Carbene-Metal-Amide Bond Deformation, Rather Than Ligand Rotation, Drives Delayed Fluorescence

J Phys Chem Lett. 2018 Apr 5;9(7):1620-1626. doi: 10.1021/acs.jpclett.8b00503. Epub 2018 Mar 15.

Abstract

We report three characteristics of ideal thermally activated delayed fluorescence molecular systems apparent in carbene-metal-amides: (a) an exceptionally small singlet-triplet gap that effectively eliminates the thermal activation barrier to reverse intersystem crossing; (b) significant singlet oscillator strength promoting fluorescence in the region of this small barrier; and (c) enlarged spin-orbit coupling driving reverse intersystem crossing in this region. We carry out highly correlated quantum-chemical calculations to detail the relative energies of and spin-orbit couplings between the singlet and triplet states, finding that they fall closer together in energy and couple more strongly in going from the singlet ground-state to the triplet optimized geometry.

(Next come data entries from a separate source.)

{"compound": "CaBi2MnO6", "space_group": "R3", "method": "r2SCAN+U and HSE06", "maximum longitudinal piezoelectric stress coefficient [C m⁻²]": 4.49, "absolute value of the hydrostatic piezoelectric modulus dh [pC/N]": 22.9, "largest longitudinal open-circuit electric field per unit uniaxial stress [mV m/N]": 123, "maximum thickness-mode electromechanical coupling coefficient k_t² [%]": 29.4, "peak electromechanical coupling k² of the shear thickness mode [%]": 66.5}
{"compound": "GaAl3N4", "space_group": "Pm", "method": "DFT-r2SCAN", "maximum longitudinal piezoelectric stress coefficient [C m⁻²]": 1.24, "longitudinal piezoelectric d constant maximised over direction [pC/N]": 4.0, "max. piezo charge constant d (shear mode) [pC/N]": 5.1, "absolute value of the hydrostatic piezoelectric modulus dh [pC/N]": 0.5, "largest longitudinal open-circuit electric field per unit uniaxial stress [mV m/N]": 44.9, "maximum thickness-mode electromechanical coupling coefficient k_t² [%]": 4.5}
{"compound": "Cu2MgSnS4", "space_group": "I-42m", "method": "DFT-r2SCAN", "maximum longitudinal piezoelectric stress coefficient [C m⁻²]": 0.27, "longitudinal piezoelectric d constant maximised over direction [pC/N]": 3.7, "max. piezo charge constant d (shear mode) [pC/N]": 7.8, "absolute value of the hydrostatic piezoelectric modulus dh [pC/N]": 0.0, "largest longitudinal open-circuit electric field per unit uniaxial stress [mV m/N]": 41.1, "maximum thickness-mode electromechanical coupling coefficient k_t² [%]": 0.7}
{"compound": "N4 W1 Zn3", "space_group": "#121", "method": "DFT-r2SCAN", "maximum longitudinal piezoelectric stress coefficient [C m⁻²]": 0.38, "longitudinal piezoelectric d constant maximised over direction [pC/N]": 2.1, "max. piezo charge constant d (shear mode) [pC/N]": 4.2, "absolute value of the hydrostatic piezoelectric modulus dh [pC/N]": 0.0, "largest longitudinal open-circuit electric field per unit uniaxial stress [mV m/N]": 18.9, "maximum thickness-mode electromechanical coupling coefficient k_t² [%]": 0.5}
{"compound": "Ga2 S1 Se1 Te1", "space_group": "#9", "method": "r2SCAN+rVV10 and r2SCAN", "maximum longitudinal piezoelectric stress coefficient [C m⁻²]": 0.27, "longitudinal piezoelectric d constant maximised over direction [pC/N]": 5.0, "max. piezo charge constant d (shear mode) [pC/N]": 7.8, "absolute value of the hydrostatic piezoelectric modulus dh [pC/N]": 3.5, "largest longitudinal open-circuit electric field per unit uniaxial stress [mV m/N]": 63.1, "maximum thickness-mode electromechanical coupling coefficient k_t² [%]": 1.2}
{"compound": "beryllium monosulfide", "space_group": "#160", "method": "DFT-r2SCAN", "maximum longitudinal piezoelectric stress coefficient [C m⁻²]": 0.28, "longitudinal piezoelectric d constant maximised over direction [pC/N]": 1.6, "max. piezo charge constant d (shear mode) [pC/N]": 2.6, "absolute value of the hydrostatic piezoelectric modulus dh [pC/N]": 0.0, "largest longitudinal open-circuit electric field per unit uniaxial stress [mV m/N]": 24.6, "maximum thickness-mode electromechanical coupling coefficient k_t² [%]": 0.6}
{"compound": "B3 In1 O6", "space_group": "#5", "method": "DFT-r2SCAN", "maximum longitudinal piezoelectric stress coefficient [C m⁻²]": 0.79, "absolute value of the hydrostatic piezoelectric modulus dh [pC/N]": 10.8, "largest longitudinal open-circuit electric field per unit uniaxial stress [mV m/N]": 417, "maximum thickness-mode electromechanical coupling coefficient k_t² [%]": 8.5, "peak electromechanical coupling k² of the shear thickness mode [%]": 29.3, "maximum effective transverse piezoelectric coefficient e31,f [C m⁻²]": 1.38}
{"compound": "caesium dihydrogen phosphate", "space_group": "#4", "method": "DFT-r2SCAN", "maximum longitudinal piezoelectric stress coefficient [C m⁻²]": 0.09, "longitudinal piezoelectric d constant maximised over direction [pC/N]": 4.1, "max. piezo charge constant d (shear mode) [pC/N]": 7.2, "absolute value of the hydrostatic piezoelectric modulus dh [pC/N]": 2.8, "largest longitudinal open-circuit electric field per unit uniaxial stress [mV m/N]": 78.8, "maximum thickness-mode electromechanical coupling coefficient k_t² [%]": 0.5}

This structural reorganization is defined not by rotation of the ligands but by a nontrivial bending of the carbene-metal-amide bond angle. This bending reduces carbene-metal-amide symmetry and enhances singlet-triplet interaction strength. We clarify that the reverse intersystem crossing triggering delayed fluorescence occurs around the coplanar triplet geometric optimum.